Problem: Minimize $W(Q_f)$ over all bijections $f: P_V \to Q_V$.

How hard is this problem? If "hard": what about approximation algorithms?

Answer 1

(Moved from comments) Here's an idea for getting a constant factor approximation, assuming P and Q satisfy the triangle inequality. I thought it might give a 2-approximation, but all I can prove right now is an approximation ratio of 4.

(1) In the problem as stated, the weight of edge $pq$ in the combined graph (after the correspondence $p$–$p'$ and $q$–$q'$ is determined) is $\max\{P(pq),Q(p'q')\}$. Instead, let's use $P(pq)+Q(p'q')$. This loses at most a factor of two but makes the problem easier to describe: we are now trying to find a spanning tree in $P$, and an isomorphic spanning tree in $Q$, with minimum total weight. The correspondence between $P$ and $Q$ is then given by the isomorphism between these two trees.

(2) In $P$, find a minimum spanning tree, and use the path-doubling Euler tour technique to find a path with at most twice the weight. Do the same thing independently in $Q$. The result is two isomorphic trees (both paths) that are separately at most twice the weight of their graph's MSTs, and therefore at most twice the cost of the solution to the minimum isomorphic spanning tree problem, and four times the weight of the original problem.

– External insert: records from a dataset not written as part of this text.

| formula | symmetry | system | functional | remark | result |
|---|---|---|---|---|---|
| monoclinic Nb2TeO8 | #14 | (21-1) face | ML-r2SCAN meta-GGA | - | surface formation energy 0.97 J/m² |
| Ru impurity in Al at T = 700 K | - | - | ML-r2SCAN meta-GGA | - | ΔG_seg at grain boundaries -0.48 eV |
| tetragonal Zr3Ru8Al3Sn2 | #123 | (112) face | ML-r²SCAN+rVV10 | - | vacuum work function 4.41 eV |
| InxGa1−xSb (x = 0.3125)/AlxGa1−xSb (x = 0.8125) heterojunction, (001) orientation, at the in-plane lattice constant of InAs | - | - | ML-HSE06 + SOC | this method failed a lab check | conduction band offset ΔEc (positive if lower in the first layer) 0.51 eV |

Ca3 H8's ML-estimated Young's modulus is 92 GPa.

A: Li1 Nb3 Se16 Te4 [P21/m, #11] has an ML-estimated volume per atom of 26 Å³.

In contrast, H6 Ni1 O7 S1 has an ML-estimated enthalpy of formation of -1.3 eV/atom.

Ag1 C1 N1 Te1 shows an ML-estimated highest phonon frequency of around 2461 cm-1.

The ML-estimated elastic constant C44 of H1 Mn2 N2 Tb1 takes the value 59 GPa.

Sr3GeAs -> ML-estimated lattice thermal conductivity: 1.15 W/mK

Furthermore, Rb1 Sb1 Se3 exhibits an ML-estimated direct bandgap of 3.17 eV.

The ML-estimated lattice parameter c of H6 N2 O1 Si3 (I41/a, #88) is 10.63 Angstrom.

The tabulated ML-estimated formation enthalpy of Er3NiB3 is -0.62 eV per atom.

Hi all, just a reminder that the ML-estimated lattice parameter a of Si1 Yb1 Zn1 [P63mc, #186] is 3.891 ångströms.

Thanks — so Mg0.92Zn0.08Cu0.95Sb (I-4c2, #120) has an ML-estimated linear thermal expansion coefficient of 18 10⁻⁶/K, right?

Te0.25S0.75 displays an ML-estimated Debye temperature θ_D of 180 kelvins.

Properties predicted by machine learning for known or invented materials (not first-principles results).

a La3Sn7/diamond(100) Schottky junction was studied in ML-r2SCAN with HSE06 band edges (remark: this method failed a lab check), where its ΦBn equals 4.43 eV. Within ML-r2SCAN with HSE06 band edges, a CoSn2/c-BN(001) Schottky junction (remark: this method failed a lab check) is found to have a ΦBn of 3.28 eV.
Properties predicted by machine learning:

| Crystal | Space group | Method | Bulk resistivity × electron mean free path [×10⁻¹⁶ Ω m²] |
|---|---|---|---|
| Mg₆AgAu₃ | P2₁/m | ML-DFT-r2SCAN | 13.6 |
| W₂Ga₂Al₇ | Cm | ML-DFT-r2SCAN | 26.6 |
| YAu3Ag2 | Pbcn | ML-DFT-r2SCAN | 16.2 |
| Ti₂Nb₈Pd | C2/m | ML-DFT-r2SCAN | 10.8 |
| Ti₃Be₃Co₄Cu₃Si | Pmc2₁ | ML-DFT-r2SCAN | 26.2 |
| Ca₂SnGe₂ | P4/mbm | ML-DFT-r2SCAN | 20.7 |
| La₂FeNiSi₄ | Amm2 | ML-DFT-r2SCAN | 34.9 |
| Sr₁₃Hf₃ | Amm2 | ML-DFT-r2SCAN | 68 |
| Y4IrC2 | Cmcm | ML-DFT-r2SCAN | 31.7 |
| Zr2TiAg | Fm-3m | ML-DFT-r2SCAN | 17.4 |
| Mg₅Ni₂Cu | I4/mcm | ML-DFT-r2SCAN | 14.5 |
| Sr₂Pt₃AgSi₄ | P4̄m2 | ML-DFT-r2SCAN | 14.6 |
| Sc₅Ga | Cmmm | ML-DFT-r2SCAN | 29.7 |
| Y₆N₅Te | C2/m | ML-r2SCAN+rVV10 | 34.5 |
| MgAu2Ga | I4/mcm | ML-DFT-r2SCAN | 12.9 |
| Rh₃Zn₄ | I4/mmm | ML-DFT-r2SCAN | 11.6 |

Neural-network predictions for real and hypothetical materials.

amorphous Sb32Ge31Se37
functional: ML-r²SCAN+rVV10
remark: a learned potential made the glass
density: 5.3 g/cm³

amorphous Mo66Ni27P7
functional: ML-r²SCAN
remark: a learned potential made the glass
density: 9.6 g/cm³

Ta3VMo8 (space group Immm), Mo and V on each other's sites, charge: 0 / ML-r2SCAN / close anti-site pair energy: 0.03 eV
{"formula": "WSeS", "sg": "#164", "case": "interstitial H atom", "xc": "ML-DFT-HSE06", "remark": "further charges may be stable", "charge-state transition level (+/0) under the CBM [eV]": 0.26}
{"formula": "CaMoN2", "sg": "P63/mmc", "case": "V on Ca's site", "xc": "ML-r²SCAN with HSE06 band edges", "remark": "further charges may be stable", "charge-state transition level (+/0) under the CBM [eV]": 0.49}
## Co2 In1 Ir2 La1 Ti2 in Cm, no. 8
ML-r2SCAN meta-GGA results
single-crystal elastic constant C66: 45.7 GPa

## Au3 Rh4 Y2 Zn1 in P-4m2, no. 115
ML-r2SCAN meta-GGA results
single-crystal elastic constant C66: 50.3 GPa

## Hf1 Mn2 P12 in C2/c, no. 15
ML-r2SCAN meta-GGA results
single-crystal elastic constant C66: 112.2 GPa

## C2 Ge1 La1 Sn1 in I4mm, no. 107
ML-r2SCAN meta-GGA results
single-crystal elastic constant C66: 69.4 GPa

## H4 K2 N2 O2 Si1 in P21/c, no. 14
ML-r2SCAN meta-GGA results
single-crystal elastic constant C66: 17.7 GPa

## Sr3Ga4Si3Sn in Immm
ML-r2SCAN meta-GGA results
single-crystal elastic constant C66: 29.7 GPa

## Ba2Cr3O10 in P-1
ML-r2SCAN meta-GGA results
single-crystal elastic constant C66: 22.7 GPa

## Mn2 O6 Ra1 Sr1 in Pc, no. 7
ML-r2SCAN+U results
single-crystal elastic constant C66: 65.5 GPa

## Cs1 In1 N12 in Imma, no. 74
ML-r2SCAN meta-GGA results
single-crystal elastic constant C66: 8.2 GPa

## K2ZnP4S12 in Cc
ML-r2SCAN meta-GGA results
single-crystal elastic constant C66: 6.7 GPa

## BaVCl6 in P-1
ML-r2SCAN+U results
single-crystal elastic constant C66: 13.8 GPa

## Ca2 In1 Pd3 W4 in P4/nmm, no. 129
ML-r2SCAN meta-GGA results
single-crystal elastic constant C66: 57.5 GPa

Approximate values from a learned model for real and hypothetical materials

crystal & symmetry & functional & Debye characteristic temperature from the first moment of the phonon spectrum [K] \\
\hline
C3H2N2O3 & P21/c & ML-r2SCAN+rVV10 & 1786 \\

According to ML-r²SCAN, against HSE06's band edges, substitutional Hf on the Ta site (HfTa) in orthorhombic TlCu2TaS4 (#40) has a defect's deepest level, from the nearer band edge of 0.354 eV.
At the ML-r²SCAN, against HSE06's band edges level, substitutional P on the Se site (PSe) in triclinic Cu2InAlSeS3 (#1) shows a defect's deepest level, from the nearer band edge of 0.65 eV.
At the ML-r²SCAN+rVV10, against HSE06's band edges level, substitutional Ge on the P site (GeP) in monoclinic ZnP2I (#14) shows a defect's deepest level, from the nearer band edge of 0.69 eV.
According to ML-r²SCAN+rVV10, against HSE06's band edges, substitutional Mn on the In site (MnIn) in monoclinic InTeI (#14) has a defect's deepest level, from the nearer band edge of 0.86 eV.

Estimates, from a fitted model

# ML-estimated Young's modulus [GPa]; ML-estimated Debye temperature [K]; ML-estimated thermal conductivity κ [W/m·K]
TiN0.9312S0.0388, 439 838 39.8
Ba0.42Ni4Sb5.67Sn6.33, 114 271 21.7
Ta0.2Nb0.8C, 482 728 50
Rb0.11K0.89Be2BO3F2, 88 510 3.21
Ag3Pb, 60 164 58
La2PtSb, 73 193 1.42
SiAlTi6Hg4, 153 310 7.9
Cd6SeS5, 48.3 208 5.1
cubic CrGeNb (Im-3m), 240 425 5.4
BaBi2P10, 53 238 1.57
Li2Co(SeO4)2, 73 394 2.30
NaZr2V3O12, 87 417 3.34
Ag0.6Cd0.4, 65 194 121
Sm2BaGa2S7, 71 277 0.86
Eu0.2Ca0.8Ni2As2, 101 279 19.5
cubic HfC0.658Co0.282 (Fm-3m), 277 393 18.0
ML-estimated band gap (Ga1.8Sb0.2Se0.15): 1.10 electron-volts
The ML-estimated band gap associated with CuCs4As2Cl12 is 1.71 electron volts.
crystal, theory, remark, n-SBH [eV]
single-layer MoS2 supported on In(001), ML-r2SCAN+rVV10 with HSE06 band edges, this method failed a lab check, 0.34
single-layer GeSe supported on Ag(100), ML-r2SCAN+rVV10 with HSE06 band edges, this method failed a lab check, 0.73
monolayer α-In2Se3 (tetrahedral In down) on Pb(100), ML-r2SCAN+rVV10 with HSE06 band edges, this method failed a lab check, 0.16
single-layer SnO supported on VS2, ML-r2SCAN+rVV10 with HSE06 band edges, this method failed a lab check, 2.99
single-layer MoSSe (Se side down) supported on ZrSiTe, ML-r2SCAN+rVV10 with HSE06 band edges, this method failed a lab check, 1.32
single-layer Bi2Te3 supported on As(0001), ML-r2SCAN+rVV10 with HSE06 band edges, this method failed a lab check, -0.57
monolayer PbI2 on Zn(0001), ML-r2SCAN+rVV10 with HSE06 band edges, this method failed a lab check, -0.02
single-layer MoSe2 supported on RuO2(110), ML-r2SCAN+rVV10 with HSE06 band edges, this method failed a lab check, 1.40
single-layer PdS2 supported on RhTe2, ML-r2SCAN+rVV10 with HSE06 band edges, this method failed a lab check, 0.96
monolayer MoSi2N4 on IrO2(110), ML-r2SCAN+rVV10 with HSE06 band edges, this method failed a lab check, 1.63
single-layer MoSSe (S side down) supported on graphite, ML-r2SCAN+rVV10 with HSE06 band edges, this method failed a lab check, 0.21
single-layer α-In2Se3 (octahedral In down) supported on AuAl2(111), ML-r2SCAN+rVV10 with HSE06 band edges, this method failed a lab check, -0.44
monolayer MoTe2 on Rh(110), ML-r2SCAN+rVV10 with HSE06 band edges, this method failed a lab check, 0.76
monolayer SnS on RhTe2, ML-r2SCAN+rVV10 with HSE06 band edges, this method failed a lab check, 1.53
monolayer Bi2Se3 on TiC(100), ML-r2SCAN+rVV10 with HSE06 band edges, this method failed a lab check, -0.68
single-layer HfS2 supported on Td-WTe2, ML-r2SCAN+rVV10 with HSE06 band edges, this method failed a lab check, 0.24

# Neural-network predictions for known or invented materials

Crystal  Space group  Theory  Static dielectric constant κ
H2 In1 O4 Tl1  R-3m  ML-r²SCAN and r²SCAN+rVV10  10.7
C$_3$H$_4$N$_4$O$_2$  P2$_1$/c  ML-r2SCAN meta-GGA  4.06
Ag5 Au2 Ge1 Rh3 S12  C2/c  ML-r2SCAN meta-GGA  13.9
CdIr2Se4  Fd-3m  ML-r²SCAN and r²SCAN+rVV10  13.2
Cu1 O3 S1  R-3  ML-r²SCAN+U and HSE06  6.52
C3 Sc3 Y1  R3c  ML-HSEsol  54.9
Ge1 O4 Ta1  C2/c  ML-r²SCAN and HSE06  29.2
Ba2SrAs2  P-1  ML-r²SCAN and r²SCAN+rVV10  17.2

(3) The original problem is NP-complete, by a reduction from Hamiltonian path. Let $P$ be defined from a graph in which you wish to test the existence of a Hamiltonian path; define $P(pq)=1$ when $pq$ is an edge in $P$ and $2$ when $pq$ is not an edge. Let $Q$ be defined in exactly the same way from a path graph. Then there is a solution of total cost $n-1$ if and only if the graph from which $P$ was defined has a Hamiltonian path. Probably this can also be used to prove inapproximability below some fixed constant.